100% this. Leadership gets to decide how insanely hooked up they will be. Same as congress. Remember when they carved themselves out their own Health Insurance requirements? Same thing.
While this is true, they do get 72% of the premiums paid for by the USG, as well as numerous perks like free onsite visits from OAP etc. Not unlike some large employers.
I remember I was reading a subreddit for actually rich people (/r/fatFIRE) and there was a thread about concierge doctors; everything about the service sounded worse than FAANG health benefits I've used. (Which does include an onsite doctor's office.)
Funny thing, I own a vast number of stocks through various means, either directly or via ETFs, and yet never in my life have I had an opportunity to weigh in on the salaries of anyone in the companies I hold equity in.
> Public unions seem more undesirable. There we have the gov negotiating with itself with no external accountability, unlike your example.
The government is negotiating with unions, not itself. However, if we're going to take a crack at public sector unions, let's start with the police unions.
>Funny thing, I own a vast number of stocks through various means, either directly or via ETFs, and yet never in my life have I had an opportunity to weigh in on the salaries of anyone in the companies I hold equity in.
Really? I get shareholder meeting notices for voting on compensation packages all the time. I admit that the chances of me personally shutting down the pay package of AIG's executive team is pretty much nil, but that's also because I personally own pretty much nil in terms of voting stock, and most people like me probably either don't vote at all, or vote with the board recommendations. Still, it's always within my power to try to start a shareholder movement on this front.
Technically that’s true but the holdings of these public mega firms tend to be in the hands of many small holders such as you or I, who it’s well understood are unlikely to cause a fuss for the reasons you mentioned.
> Funny thing, I own a vast number of stocks through various means, either directly or via ETFs, and yet never in my life have I had an opportunity to weigh in on the salaries of anyone in the companies I hold equity in.
Because obviously what you call "vast" is actually a minuscule percentage of the company.
Exactly. "shareholder activism" is called that because it is a considered an anomalous, bizarre state of affairs. Imagine the temerity of the people who own the shares of the company calling the shots! In reality, management has basically a completely free hand to do whatever they want so long as an incumbent board doesn't get its shit together and replace them (and even that is sometimes not enough).
This is also beside the main point, which is that management shares a class interest with shareholders, even if they aren't literally the same people at some particular point in time.
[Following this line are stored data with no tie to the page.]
| Compound | Space group | Case | Functional | Result |
|---|---|---|---|---|
| cubic Co2TiIn | No. 225 | double counting: fixed, bands: r2scan, kelvin: 600 | r²SCAN+DMFT at 600 K with a fixed double counting | magnetic ions' share of the states at the poorer edge of the gap by DMFT, taken as 0 if there is no gap or a wide band sets it 0.00 % |
| Li15PdTe8 | P42/mcm | double counting: fixed, bands: r2scan, kelvin: 600 | r²SCAN+DMFT at 600 K with a fixed double counting | magnetic ions' share of the states at the poorer edge of the gap by DMFT, taken as 0 if there is no gap or a wide band sets it 0.00 % |
| tetragonal La2Fe3Ga14 | No. 107 | double counting: fixed, bands: r2scan, kelvin: 600 | r²SCAN+DMFT at 600 K with a fixed double counting | magnetic ions' share of the states at the poorer edge of the gap by DMFT, taken as 0 if there is no gap or a wide band sets it 0.00 % |
| orthorhombic YFeC | No. 62 | double counting: fixed, bands: pbesol, kelvin: 600 | PBEsol+DMFT at 600 K with a fixed double counting | magnetic ions' share of the states at the poorer edge of the gap by DMFT, taken as 0 if there is no gap or a wide band sets it 0.00 % |
| ZrCo5Rh4 | P4/m | double counting: fixed, bands: r2scan, kelvin: 600 | r²SCAN+DMFT at 600 K with a fixed double counting | magnetic ions' share of the states at the poorer edge of the gap by DMFT, taken as 0 if there is no gap or a wide band sets it 0.00 % |
| orthorhombic ThFe2AlC | No. 63 | double counting: fixed, bands: pbesol, kelvin: 600 | PBEsol+DMFT at 600 K with a fixed double counting | magnetic ions' share of the states at the poorer edge of the gap by DMFT, taken as 0 if there is no gap or a wide band sets it 0.00 % |
| cubic Mn2TiGa | No. 225 | double counting: fixed, bands: pbesol, kelvin: 600 | PBEsol+DMFT at 600 K with a fixed double counting | magnetic ions' share of the states at the poorer edge of the gap by DMFT, taken as 0 if there is no gap or a wide band sets it 0.00 % |
| trigonal Nb2MnH2 | No. 147 | double counting: fixed, bands: r2scan, kelvin: 600 | r²SCAN+DMFT at 600 K with a fixed double counting | magnetic ions' share of the states at the poorer edge of the gap by DMFT, taken as 0 if there is no gap or a wide band sets it 0.00 % |
| Hf5MoN6 | C2/m | - | PBEsol+DMFT at 600 K | magnetic ions' share of the states at the poorer edge of the gap by DMFT, taken as 0 if there is no gap or a wide band sets it 0.00 % |
| orthorhombic nickel monosilicide | No. 62 | double counting: fixed, bands: pbesol, kelvin: 600 | PBEsol+DMFT at 600 K with a fixed double counting | magnetic ions' share of the states at the poorer edge of the gap by DMFT, taken as 0 if there is no gap or a wide band sets it 0.00 % |
| V7CrGa4N4 | P-3m1 | - | PBEsol+DMFT at 600 K | magnetic ions' share of the states at the poorer edge of the gap by DMFT, taken as 0 if there is no gap or a wide band sets it 0.00 % |
| monoclinic FePdSb4 | No. 10 | double counting: fixed, bands: r2scan, kelvin: 600 | r²SCAN+DMFT at 600 K with a fixed double counting | magnetic ions' share of the states at the poorer edge of the gap by DMFT, taken as 0 if there is no gap or a wide band sets it 0.00 % |
| orthorhombic KSrNbVO6 | No. 70 | double counting: following, bands: pbesol, kelvin: 600 | PBEsol+DMFT at 600 K | magnetic ions' share of the states at the poorer edge of the gap by DMFT, taken as 0 if there is no gap or a wide band sets it 0.00 % |
| hexagonal Ti4MnC3 | No. 194 | double counting: fixed, bands: r2scan, kelvin: 600 | r²SCAN+DMFT at 600 K with a fixed double counting | magnetic ions' share of the states at the poorer edge of the gap by DMFT, taken as 0 if there is no gap or a wide band sets it 0.00 % |
| orthorhombic Sr3Fe2B4C4AsP | No. 41 | u: 5.6, double counting: fixed, bands: pbesol, kelvin: 600 | PBEsol+DMFT at 600 K with U = 5.6 eV and a fixed double counting | magnetic ions' share of the states at the poorer edge of the gap by DMFT, taken as 0 if there is no gap or a wide band sets it 0.00 % |
| Co7Pt2B | Cmcm | double counting: fixed, bands: pbesol, kelvin: 600 | PBEsol+DMFT at 600 K with a fixed double counting | magnetic ions' share of the states at the poorer edge of the gap by DMFT, taken as 0 if there is no gap or a wide band sets it 0.00 %; mean lasting moment of the Co atoms by DMFT 1.02 μB |
| Sc3TiPd4Sb4 | P-43m | double counting: fixed, bands: r2scan, kelvin: 600 | r²SCAN+DMFT at 600 K with a fixed double counting | magnetic ions' share of the states at the poorer edge of the gap by DMFT, taken as 0 if there is no gap or a wide band sets it 0.00 % |
| Co8NiPd | P4/m | double counting: fixed, bands: pbesol, kelvin: 600 | PBEsol+DMFT at 600 K with a fixed double counting | magnetic ions' share of the states at the poorer edge of the gap by DMFT, taken as 0 if there is no gap or a wide band sets it 0.00 %; mean lasting moment of the Co atoms by DMFT 1.25 μB |
| monoclinic Li4Ni3Pd3Nb2O16 | No. 8 | - | r²SCAN+DMFT at 600 K | magnetic ions' share of the states at the poorer edge of the gap by DMFT, taken as 0 if there is no gap or a wide band sets it 0.00 % |
| tetragonal La2CoN2 | No. 139 | double counting: fixed, bands: pbesol, kelvin: 600 | PBEsol+DMFT at 600 K with no U on the anions and a fixed double counting | magnetic ions' share of the states at the poorer edge of the gap by DMFT, taken as 0 if there is no gap or a wide band sets it 0.00 % |
| trigonal K3TlTi2Nb2Te8 | No. 164 | double counting: fixed, bands: pbesol, kelvin: 600 | PBEsol+DMFT at 600 K with a fixed double counting | magnetic ions' share of the states at the poorer edge of the gap by DMFT, taken as 0 if there is no gap or a wide band sets it 0.00 % |
| orthorhombic Ni2Pd3Au | No. 38 | double counting: fixed, kelvin: 600 | PBEsol+DMFT at 600 K with a fixed double counting | magnetic ions' share of the states at the poorer edge of the gap by DMFT, taken as 0 if there is no gap or a wide band sets it 0.00 % |
| tetragonal CoNiPt2 | No. 123 | double counting: fixed, kelvin: 600 | PBEsol+DMFT at 600 K with a fixed double counting | magnetic ions' share of the states at the poorer edge of the gap by DMFT, taken as 0 if there is no gap or a wide band sets it 0.00 % |
| tetragonal MnNb8O7 | No. 123 | double counting: following, bands: pbesol, kelvin: 600 | PBEsol+DMFT at 600 K | magnetic ions' share of the states at the poorer edge of the gap by DMFT, taken as 0 if there is no gap or a wide band sets it 0.00 % |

Capital and management are obviously on the same side, and labor isn't part of the club.
I haven't actually kept track, but it wouldn't surprise me for my direct stock ownership I've voted on executives in at least 70% of them and executive pay packages on probably 20% of them. Mostly mid to large cap though.
Not that my votes "no" were ever successful in curbing the growth of executive pay. Hard to vote against the executives who probably own a decent chunk of the voting shares themselves.
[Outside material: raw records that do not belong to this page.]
{"formula": "wurtzite GaN", "sg": "P63mc", "case": "B on Ga's site, charge +1, spin 1/2, about C3v symmetry, nucleus: B with 3 N at 1.53 Å, part of the defect, 2.75 Å from the atom with the most spin", "xc": "PBEsol on HSE06 geometries", "isotropic ¹¹B hyperfine coupling constant [MHz]": 0.78, "¹¹B anisotropic hyperfine constant b (A∥ = a + 2b) [MHz]": 0.40, "nuclear quadrupole coupling constant of ¹¹B [MHz]": 3.37, "spin-up minus spin-down electron count in the atom's Voronoi cell [electrons]": -0.001}
{"formula": "BN", "sg": "F-43m", "case": "interstitial B, charge 0, spin 1/2, about C2v symmetry, nucleus: B with 4 N at 1.52 to 1.57 Å, 3.55 Å from the atom with the most spin, mean of 4 alike", "xc": "PBEsol on HSE06 geometries", "isotropic ¹¹B hyperfine coupling constant [MHz]": 4.84, "¹¹B anisotropic hyperfine constant b (A∥ = a + 2b) [MHz]": 0.83, "nuclear quadrupole coupling constant of ¹¹B [MHz]": 0.25, "spin-up minus spin-down electron count in the atom's Voronoi cell [electrons]": 0.005}
{"formula": "monoclinic HfO2", "case": "B in an interstitial position, charge 0, spin 1/2, about C1 symmetry, nucleus: B with 2 O at 1.48 to 1.50 Å and 3 Hf at 2.36 to 2.74 Å, part of the defect and with the most spin", "xc": "HSE06", "remark": "this charge is never the stable one; in a test radical the isotropic part was over 25% off the all-electron value", "isotropic ¹¹B hyperfine coupling constant [MHz]": 92.4, "¹¹B anisotropic hyperfine constant b (A∥ = a + 2b) [MHz]": 26.9}
{"formula": "quartz (SiO2)", "sg": "P3221, no. 154", "case": "B on the Si site complexed with C on the O site, charge -1, spin 1, about C1 symmetry, nucleus: B with 3 O at 1.47 Å and 1 C at 1.59 Å, part of the defect, 1.59 Å from the atom with the most spin", "xc": "PBEsol on HSE06 geometries", "isotropic ¹¹B hyperfine coupling constant [MHz]": -15.7, "¹¹B anisotropic hyperfine constant b (A∥ = a + 2b) [MHz]": 2.17, "nuclear quadrupole coupling constant of ¹¹B [MHz]": -1.06, "spin-up minus spin-down electron count in the atom's Voronoi cell [electrons]": 0.011}
{"formula": "β-Si3N4", "sg": "P63/m", "case": "B on Si's site next to B on Si's site, charge -1, spin 1/2, about Cs symmetry, nucleus: B with 4 N at 1.56 to 1.73 Å, part of the defect, 1.73 Å from the atom with the most spin", "xc": "HSE06", "remark": "in a test radical the isotropic part was over 25% off the all-electron value", "isotropic ¹¹B hyperfine coupling constant [MHz]": -16.8, "¹¹B anisotropic hyperfine constant b (A∥ = a + 2b) [MHz]": 1.84}
{"formula": "diamond cubic Si", "sg": "Fd-3m", "case": "Au on Si's site next to B on Si's site, charge +1, spin 1/2, about C3v symmetry, nucleus: B with 3 Si at 2.06 Å and 1 Au at 2.23 Å, part of the defect and with the most spin", "xc": "PBEsol on HSE06 geometries", "remark": "sensitive to the k-mesh", "isotropic ¹¹B hyperfine coupling constant [MHz]": 13.9, "¹¹B anisotropic hyperfine constant b (A∥ = a + 2b) [MHz]": 11.6, "nuclear quadrupole coupling constant of ¹¹B [MHz]": 0.44, "spin-up minus spin-down electron count in the atom's Voronoi cell [electrons]": 0.195}
{"formula": "4H-SiC", "sg": "P63mc", "case": "B on Si's site next to O on C's site, 4H polytype, charge 0, spin 1/2, on the hexagonal site of C and the quasi-cubic site of Si, about Cs symmetry, nucleus: B with 3 C at 1.65 Å, part of the defect and with the most spin", "xc": "DD-PBE0 on HSE06 geometries", "isotropic ¹¹B hyperfine coupling constant [MHz]": 31.3, "¹¹B anisotropic hyperfine constant b (A∥ = a + 2b) [MHz]": 16.6, "nuclear quadrupole coupling constant of ¹¹B [MHz]": 2.51, "spin-up minus spin-down electron count in the atom's Voronoi cell [electrons]": 0.252}
{"formula": "wurtzite AlN", "case": "B on the Al site complexed with a vacancy on the Al sublattice, charge -2, spin 1/2, about C1 symmetry, nucleus: B with 4 N at 1.59 to 1.68 Å, part of the defect, 1.59 Å from the atom with the most spin", "xc": "DD-PBE0 on HSE06 geometries", "isotropic ¹¹B hyperfine coupling constant [MHz]": -23.1, "¹¹B anisotropic hyperfine constant b (A∥ = a + 2b) [MHz]": 2.77, "nuclear quadrupole coupling constant of ¹¹B [MHz]": 0.39, "spin-up minus spin-down electron count in the atom's Voronoi cell [electrons]": -0.012}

Public union leadership is determined by a member vote. Union leadership represents the worker. The external accountability comes from you regardless if your elected official is dealing with a union or a private company
> Public union leadership is determined by a member vote.
Correct. But unlike private businesses, I can not vote by taking my business elsewhere.
> The external accountability comes from you...
Sure. It does via voting. Fair point.
> regardless if your elected official is dealing with a union or a private company
These are two separate things. The gov only affects private companies by regulating. It cannot negotiate benefits with the union or the private company. It is the neutral third party.
With public unions, the gov is both sides of the discussion and the mediator. There is no unbiased party in the negotiation, and seemingly no incentive to vote out pro union officials. I cannot understand why.
1. The gov doesn't haven't to turn a profit, so there is no alternative if prices are driven too high by union negotiations.
2. The union members get to vote on both sides of the table: both for their union wages and for the elected "neutral" party, that is obviously not so neutral.
This is completely untrue. The board of directors sets leadership pay, and often the BoD is appointed by leadership anyway so it's essentially leadership setting their own pay.
Worker pay is set by the leadership, leadership pay is set by the leadership.